In October 1939, while Peter was at school in Sherborne, his father, mother and two sisters were returning from India on the SS Yorkshire, when it was torpedoed and sunk by a German U-boat off the coast of Spain. Of the 281 passengers and crew, 58 were lost, Including Peter's mother and two sisters, but his father was rescued.

Peter left Sherborne in 1942, and went to St John's, Cambridge to study Mechanical Science, also rowing for the College 2nd VIII. However, after only a year he left university and started Officer Training with the Royal Engineers, becoming a Lieutenant in 1944. He was posted to Europe during the last year of the war and was wounded by shrapnel in 1945. He was promoted to Captain in 1946. In 1948 he returned to St John's to finish his interrupted studies, during which time he was a member of the St John's College Rugby team that won the Cambridge University Intercollegiate cup in both 1949 & 1950. He also rowed in the College Rugby boat. Returning to the Army, he decided to join the Airborne Forces. He applied to take a parachute course but was told there were no vacancies.
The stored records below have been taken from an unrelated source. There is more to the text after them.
Ce1 H4 Sr1 [P4/mmm], pH: 7
functional: a Pourbaix diagram (r2SCAN, with tabulated energies of ions and oxides)
ΔG$_{pbx}$ (pH 7, 0 V): 1.45 eV per atom
atomic fraction lost to dissolution or gas evolution at pH 7 and 0 V (excluding O and H): 100 %
volume of O-bearing solid corrosion products normalized to the volume of material consumed (pH 7, 0 V): 0.0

crystal; space group; method; remark; result; experimental value
CoGe; R-3m; r²SCAN; -; "a-axis length 4.100 Å; c-axis lattice parameter 5.006 Å; mass density 8.992 g/cm^3; ⟨dNN⟩ 2.503 Å; avg. distance from Ge to its 8 NNs 2.508 Å"; CoGe (Ni3Sn4 type, C2/m): density 8.24 g/cm³ (pycnometric)
MoIr4Rh2Ga; P4/mmm; PET-MAD-S 1.6 (machine-learned potential); -; "elastic stiffness coefficient c44 194.8 GPa; ω_max(Γ) of the simulation cell 212.7 1/cm; E_mix (ref. MoRh6Ga and MoIr6Ga, both P4/mmm) -17.00 meV per atom; Poisson's ratio (Voigt–Reuss–Hill average) 0.268; longitudinal wave speed cL in a polycrystal 5.302 km s⁻¹; shear sound speed (polycrystalline) 2.986 km s⁻¹"; -
monoclinic CuAg2AsS4; C2; r²SCAN; -; volume 21 Å3/atom; -
cubic barium iron niobate; Fm-3m; DFT-LDA; not the ground state; magnetization M 0.5 μB/atom; -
monoclinic HfO2 (P21/c), Ir on Hf's site, net spin 1 μB at charge -2 and 0 μB at charge -3
functional: r2SCAN
remark: one charge is never the lowest (negative U)
mass-weighted displacement ΔQ between charge states -2 and -3: 2.57 amu^½ Å
largest single-atom relaxation between charge states -2 and -3: 0.11 Å

β-Si₃N₄ (P6₃/m, No. 176), H in an interstitial position (Hᵢ), net spin 1 μB at charge 0 and 0 μB at charge -1, in a metastable form at charge 0
functional: r2SCAN
remark: one charge is never the lowest (negative U)
mass-weighted displacement ΔQ between charge states 0 and -1: 1.58 amu^½ Å
largest single-atom relaxation between charge states 0 and -1: 0.27 Å

quartz (SiO₂) (P3₂21, No. 154), substitutional Zr on the Si site (Zr_Si), net spin 0 μB at charge 0 and 1 μB at charge -1
functional: HISS
remark: the same atoms are lower as another defect
mass-weighted displacement ΔQ between charge states 0 and -1: 4.69 amu^½ Å
largest single-atom relaxation between charge states 0 and -1: 0.53 Å

Si, Be in an interstitial position (Beᵢ), net spin 0 μB at charge +2 and 1 μB at charge +1
functional: r2SCAN
mass-weighted displacement ΔQ between charge states +2 and +1: 3.79 amu^½ Å
largest single-atom relaxation between charge states +2 and +1: 1.18 Å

{"formula": "PtPdMg₂Sr₂Si₄", "sg": "C222, No. 21", "case": "ε_biax = +2.25% in the (100) plane, all other strains zero", "xc": "GGA-PBEsol", "density of states within about 0.2 eV of the Fermi level [states/eV per atom]": 0.335, "energy relative to the unstrained cell [meV/atom]": 12.20, "mean in-plane stress, positive in tension [GPa]": 4.327}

{"compound": "HfZrSn2S8", "space_group": "C2/m", "system": "-0.5% uniaxial strain along [010]", "method": "GGA-PBEsol", "remark": "doubtful: the gap is so narrow that the bands may be inverted", "directionally averaged hole effective mass (harmonic mean) [mₑ]": 0.621}
{"compound": "Sc3Al2BN6", "space_group": "Cm", "method": "GGA-PBEsol", "directionally averaged hole effective mass (harmonic mean) [mₑ]": 1.266}
{"compound": "YSc2N3", "space_group": "C2/m", "method": "r²SCAN", "directionally averaged hole effective mass (harmonic mean) [mₑ]": 0.365}
{"compound": "Be3CdS2Se2", "space_group": "R3m", "method": "GGA-PBE", "directionally averaged hole effective mass (harmonic mean) [mₑ]": 0.487}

DFT results

Compound	Case	Method	Remark	¹⁷O C_Q [MHz]
amorphous InGaZnO4 with a low mass density of 4.75 g cm⁻³	O atom (bonded to 2 In and 1 Ga; 3.84 Å from the defect) at interstitial H (charge -1; as H on metal; nearest metals Zn at 1.7 Å, In at 2.1 Å, Zn at 2.9 Å, In at 2.9 Å and Ga at 3.3 Å)	HSE06 on r2SCAN geometries	such values missed their lab check; a learned potential made the glass; usually not the lowest form at this charge	5.48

Simulation summary

At the PBEsol+SOC + Boltzmann transport level, CsCl-type IrAl(110) roughened by a compact island of about half a monolayer of its own atoms (surface cell area 101 Å²) (remark: the same calculation in r2SCAN missed its lab check on pure metals; a wider cell would probably scatter more) shows a non-specularity 1 − p of electron scattering (0 if specular) of 0.413, a Δρ·d per surface, thick-film limit, averaged over current directions of 17.90 μΩ cm nm, a resistivity increase due to surface scattering times film thickness, per surface, for thick films carrying current along [001] of 16.95 μΩ cm nm and a resistivity increase due to surface scattering times film thickness, per surface, for thick films carrying current along [1-10] of 18.79 μΩ cm nm.
At the LAK + Boltzmann transport level, the bare, flat (110) face of bcc tungsten (surface cell area 114 Å²) (remark: the same calculation in r2SCAN missed its lab check) shows a non-specularity 1 − p of electron scattering (0 if specular) of 0.028, a Δρ·d per surface, thick-film limit, averaged over current directions of 0.46 μΩ cm nm, a resistivity increase due to surface scattering times film thickness, per surface, for thick films carrying current along [001] of 0.40 μΩ cm nm, a resistivity increase due to surface scattering times film thickness, per surface, for thick films carrying current along [1-10] of 0.51 μΩ cm nm, a complement of the specularity parameter, 1 - p, before structural relaxation (0 for specular scattering) of 0.030 and a thickness-normalized surface resistivity contribution, Δρ·t per surface, thick film, hypothetical perfectly diffuse surface of 16.32 μΩ cm nm.
According to r²SCAN + Boltzmann transport, fcc Al(111) surface with one F adatom per surface cell (surface cell area 111 Å²) (remark: this method missed its lab check) has a non-specularity 1 − p of electron scattering (0 if specular) of 0.494, a resistivity size-effect coefficient per surface, Δρ × t, thick-film limit of 4.67 μΩ cm nm, a defect cross-section for diffuse scattering of 1.9 Å² and a defect-induced increase in the resistivity-thickness product, scaled to a defect density of 1 nm⁻² of 0.18 μΩ cm nm.
At the PBEsol + Boltzmann transport level, hcp Ru(10-10) under a thin melt-quenched Ta layer (layer of 26 atoms per nm², mean of 2 samples, cut with its top layer 0.78 Å above the next, 92 Å² surface cell) (remark: the same calculation in r2SCAN missed its lab check; a learned potential made the layer; so thin a layer can crystallize, which makes the result depend on the cell; the samples are probably one ordered structure) shows a non-specularity 1 − p of electron scattering (0 if specular) of 0.471, a Δρ·d per surface, thick-film limit, averaged over current directions of 3.19 μΩ cm nm, a resistivity increase due to surface scattering times film thickness, per surface, for thick films carrying current along [1-210] of 3.85 μΩ cm nm and a resistivity increase due to surface scattering times film thickness, per surface, for thick films carrying current along [0001] of 2.53 μΩ cm nm.
At the LAK + Boltzmann transport level, the (111) face of face-centered cubic rhodium with a periodic array of hydrogen adatoms (one per primitive surface mesh) (primitive in-plane cell) (remark: the same calculation in r2SCAN missed its lab check; the layer's order was imposed; the layer has no moiré or disorder to scatter from) shows a non-specularity 1 − p of electron scattering (0 if specular) of 0.569 and a resistivity size-effect coefficient per surface, Δρ × t, thick-film limit of 2.95 μΩ cm nm.
According to PBEsol + Boltzmann transport, Pt-terminated I4/mmm-Pt2Si(101) surface, atomically flat and clean (termination with the outermost layer 0.82 Å above the (Si) layer beneath it, primitive surface unit cell) (remark: the same calculation in r2SCAN missed its lab check on pure metals) has a non-specularity 1 − p of electron scattering (0 if specular) of 0.724, a Δρ·d per surface, thick-film limit, averaged over current directions of 18.84 μΩ cm nm, a resistivity increase due to surface scattering times film thickness, per surface, for thick films carrying current along [010] of 17.22 μΩ cm nm, a resistivity increase due to surface scattering times film thickness, per surface, for thick films carrying current along [10-1] of 20.53 μΩ cm nm, a complement of the specularity parameter, 1 - p, before structural relaxation (0 for specular scattering) of 0.678 and a thickness-normalized surface resistivity contribution, Δρ·t per surface, thick film, hypothetical perfectly diffuse surface of 26.02 μΩ cm nm.
At the LAK + Boltzmann transport level, one titanium atom per cell adsorbed on Si-terminated fluorite NiSi2(111) (termination with the outermost layer 0.78 Å above the (Ni) layer beneath it, 151 Å² surface supercell) (remark: the same calculation in r2SCAN missed its lab check on pure metals) shows a non-specularity 1 − p of electron scattering (0 if specular) of 0.604, a resistivity size-effect coefficient per surface, Δρ × t, thick-film limit of 18.93 μΩ cm nm, a defect cross-section for diffuse scattering of 14.2 Å² and a defect-induced increase in the resistivity-thickness product, scaled to a defect density of 1 nm⁻² of 4.44 μΩ cm nm.
According to LAK + Boltzmann transport, one chlorine atom per cell adsorbed on Si-terminated fluorite CoSi2(111) (termination with the outermost layer 0.77 Å above the (Co) layer beneath it, 147 Å² surface supercell) (remark: the same calculation in r2SCAN missed its lab check on pure metals) has a non-specularity 1 − p of electron scattering (0 if specular) of 0.486, a resistivity size-effect coefficient per surface, Δρ × t, thick-film limit of 9.26 μΩ cm nm, a defect cross-section for diffuse scattering of 27.6 Å² and a defect-induced increase in the resistivity-thickness product, scaled to a defect density of 1 nm⁻² of 5.27 μΩ cm nm.
According to PBEsol+SOC + Boltzmann transport, D022 Al3Hf(112) with one adsorbed Cl atom per cell (surface cell area 116 Å²) (remark: the same calculation in r2SCAN missed its lab check on pure metals) has a non-specularity 1 − p of electron scattering (0 if specular) of 0.856, a Δρ·d per surface, thick-film limit, averaged over current directions of 22.89 μΩ cm nm, a resistivity increase due to surface scattering times film thickness, per surface, for thick films carrying current along [11-1] of 27.55 μΩ cm nm, a resistivity increase due to surface scattering times film thickness, per surface, for thick films carrying current along [1-10] of 18.23 μΩ cm nm, a defect cross-section for diffuse scattering of 16.0 Å² and a defect-induced increase in the resistivity-thickness product, scaled to a defect density of 1 nm⁻² of 4.28 μΩ cm nm.
At the r²SCAN + Boltzmann transport level, bcc Mo(110) roughened by a two-layer-high mound of about one monolayer of its own atoms (112 Å² surface cell) (remark: this method missed its lab check) shows a non-specularity 1 − p of electron scattering (0 if specular) of 0.768, a Δρ·d per surface, thick-film limit, averaged over current directions of 8.09 μΩ cm nm, a resistivity increase due to surface scattering times film thickness, per surface, for thick films carrying current along [001] of 9.43 μΩ cm nm and a resistivity increase due to surface scattering times film thickness, per surface, for thick films carrying current along [1-10] of 6.75 μΩ cm nm.
According to PBEsol + Boltzmann transport, Cl-covered fcc Cu(100), 3.9 Cl atoms nm⁻², random deposition followed by annealing (mean value from 2 model surfaces, 102 Å² per periodic surface cell) (remark: the same calculation in r2SCAN missed its lab check; the samples are probably one ordered structure) has a non-specularity 1 − p of electron scattering (0 if specular) of 0.540 and a resistivity size-effect coefficient per surface, Δρ × t, thick-film limit of 6.19 μΩ cm nm.
At the LAK + Boltzmann transport level, Al-terminated CsCl-type NiAl(100) with 7.6 O atoms per nm², deposited at random and annealed (mean of 2 samples, 131 Å² surface cell) (remark: the same calculation in r2SCAN missed its lab check on pure metals) shows a non-specularity 1 − p of electron scattering (0 if specular) of 0.761 and a resistivity size-effect coefficient per surface, Δρ × t, thick-film limit of 8.59 μΩ cm nm.
At the LAK + Boltzmann transport level, the Al-terminated (100) surface of CsCl-type RuAl with one F adatom per supercell (surface cell area 142 Å²) (remark: the same calculation in r2SCAN missed its lab check on pure metals; a wider cell would probably scatter more) shows a non-specularity 1 − p of electron scattering (0 if specular) of 0.022, a resistivity size-effect coefficient per surface, Δρ × t, thick-film limit of 0.18 μΩ cm nm, a defect cross-section for diffuse scattering of 1.2 Å² and a defect-induced increase in the resistivity-thickness product, scaled to a defect density of 1 nm⁻² of 0.10 μΩ cm nm.
At the r²SCAN + Boltzmann transport level, fcc Ir(100) with one adsorbed F atom per cell (118 Å² surface cell) (remark: this method missed its lab check) shows a non-specularity 1 − p of electron scattering (0 if specular) of 0.383, a resistivity size-effect coefficient per surface, Δρ × t, thick-film limit of 2.84 μΩ cm nm, a defect cross-section for diffuse scattering of 13.7 Å² and a defect-induced increase in the resistivity-thickness product, scaled to a defect density of 1 nm⁻² of 1.02 μΩ cm nm.
At the PBEsol + Boltzmann transport level, Mo/Si-terminated A15 Mo3Si(100) with one adsorbed C atom per cell (95 Å² surface cell) (remark: the same calculation in r2SCAN missed its lab check on pure metals) shows a non-specularity 1 − p of electron scattering (0 if specular) of 0.566, a Δρ·d per surface, thick-film limit, averaged over current directions of 11.23 μΩ cm nm, a per-surface coefficient of the 1/thickness term in thick-film resistivity along the less resistive of two perpendicular surface axes of 11.07 μΩ cm nm, a Δρ·d per surface (thick-film limit, current along the higher-resistivity of two orthogonal in-plane axes) of 11.39 μΩ cm nm, a defect cross-section for diffuse scattering of 42.6 Å² and a defect-induced increase in the resistivity-thickness product, scaled to a defect density of 1 nm⁻² of 8.46 μΩ cm nm.
At the PBEsol + Boltzmann transport level, fcc Cu(110) under a thin melt-quenched Ta layer (layer of 26 atoms per nm², mean of 2 samples, 108 Å² surface cell) (remark: the same calculation in r2SCAN missed its lab check; a learned potential made the layer; so thin a layer can crystallize, which makes the result depend on the cell) shows a non-specularity 1 − p of electron scattering (0 if specular) of 0.985, a Δρ·d per surface, thick-film limit, averaged over current directions of 12.91 μΩ cm nm, a resistivity increase due to surface scattering times film thickness, per surface, for thick films carrying current along [1-10] of 12.73 μΩ cm nm and a resistivity increase due to surface scattering times film thickness, per surface, for thick films carrying current along [001] of 13.09 μΩ cm nm.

Refusing to accept this, on his next leave he drove to the Regimental barracks in Aldershot and asked if they could fit him in, which, of course they did.

By 1952, he had transferred to the 9th Independent Airborne Squadron, Royal Engineers, with whom he was deployed to the Suez Canal Zone between about 1952 and 1954. In 1956 he was in Cyprus as Officer Commanding 2 Troop, attached to 2nd Battalion, the Parachute Regiment, for the EOKA Emergency, before heading by sea for Egypt during the Suez Crisis.

He was promoted to Major in 1958 and became, we believe, the first non-Parachute Regiment Officer to command ‘P’ Coy (Pegasus Company), the notorious Pre-Parachute Selection course, which he ran for 2 years. In 1960 he transferred fully into the Parachute Regiment with 2 Para.

Peter died peacefully at home in his sleep, on the 3rd of December 2020.